Ultimately, you need to determine which of the areas identified in your initial evaluation of your environment are the most business critical. Ensure that your primary monitoring platform can meet all or most of these most critical areas. Less critical areas can be supplemented with a second, third, or even fourth tool, though I should caution that adding additional tooling can significantly increase complexity, time to resolution, and the amount of effort required to perform proactive performance assessment and improvement activities.
Consider which metrics and what kind of data is important to you and your application. The tools you choose will look very different for a small PHP e-commerce environment than for a highly distributed containerized Python application. Ensure that the monitoring platform candidates you're selecting can provide the required metrics. Many tools in the market can accomplish these needs, but it's also important to consider the work required to gather these metrics. Some tools may be able to collect the metrics you require out of the box, and others require extensive customization or even modifications to your application's code.
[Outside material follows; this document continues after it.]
First-principles data

zinc-blende GaP (F-43m), Co on Ga's site, in its lowest form at each charge by DD-r2SCAN (remark: not checked against measurements) → (0/−) defect level above the top of the valence band 0.21 eV, d(ET − EV)/dp, 0/-1 level 5 meV/GPa, pressure coefficient of the (0/-1) transition level relative to the conduction band, as depth below the CBM -23 meV/GPa [expt.: GaP (F-43m): defect level above the valence band 0.41 eV (for Co, deep acceptor)]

Consider monitoring vs. alerting
This is an important distinction that is often lost during these kinds of discussions. Monitoring refers to collecting metrics that are available for review. Contrast this to alerting, which is proactive notification via various means (such as email, SMS, ticketing system integration, and so on) of an ongoing or likely performance issue. A best practice with monitoring vs. alerting is to monitor as much as is needed in order to have full visibility in to your application's performance and alert on only on critical (or potentially) critical situations. A term we often discuss with customers is 'alert fatigue' in which monitoring systems generate so many non-critical alerts, which require no action, that eventually the operational teams become immunized to the alerts and begin to ignore them. This, as you can imagine, easily leads to missed situations in which your application's performance is severely degraded (or worse, a complete outage). With alerting, less is more.
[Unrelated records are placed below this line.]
Computed values

formula; symmetry; system; method; lattice thermal conductivity along the a axis within a single 100 nm grain [W/(m K)]; lattice thermal conductivity along the b axis within a single 100 nm grain [W/(m K)]; single-grain lattice thermal conductivity κl (c axis, 100 nm grain) [W/(m K)]
trigonal MgPtTeO6; No. 163; calculated at 600 K; DFT (r2SCAN); 7.4; 7.4; 2.5
orthorhombic Cd3TeSe2; No. 43; calculated at 300 K; r2SCAN+rVV10; 1.6; 1.4; 1.6
ZnInAlTe2Se2; P1; at 300 K; r2SCAN+rVV10; 2.7; 3.0; 2.8
orthorhombic Mg3FeSi2O8; No. 26; calculated at 300 K; r2SCAN+U; 6.4; 6.3; 3.3
monoclinic MgSb2S4; No. 12; calculated at 300 K; r2SCAN+rVV10; 1.4; 4.8; 0.97
Sr3Al3NbSi2O14; P321; at 300 K; DFT (r2SCAN); 1.9; 1.9; 2.8
rhombohedral HgGaSbTe; No. 160; calculated at 300 K; r2SCAN+rVV10; 1.8; 1.8; 0.86
monoclinic YPaS4; No. 12; calculated at 300 K; r2SCAN+rVV10; 2.2; 7.4; 5.1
Within DFT (LDA), Sn₆SiS₄O₄ (F4̄3m) (remark: doubtful: it includes the strain energy of another functional's geometry) is found to have a formation energy referenced to the F4̄3m phases of Sn₆SiO₈ and Sn₆SiS₈ of 61.47 meV/atom.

It's important to keep in mind that tuning alert volume to reach to appropriate level is often an on-going process. When starting out, refer back to the business purpose of your application. In an e-commerce application, for example, monitoring the transaction response time for business critical transactions such as 'add to cart' and 'checkout' are clearly important, but monitoring for CPU usage on a given application server is probably unnecessary. Consider what is important for your end users and focus your alerting to enhance that end user experience. Some tools in the marketplace also have functionality like dynamic baseline alerting, which help you to avoid the pitfall of constantly setting and adjusting static thresholds for certain alerts; this is a very useful feature.
Developing an effective monitoring strategy is decidedly not a simple process and is something that is often only paid lip service. However, to have a truly performant and reliable application, it's critically important. Spending time now to ensure that you've assessed and addressed all the requirements for monitoring your application's health can prevent significant heartache and the possibility of SLA payouts or even direct revenue loss in the future.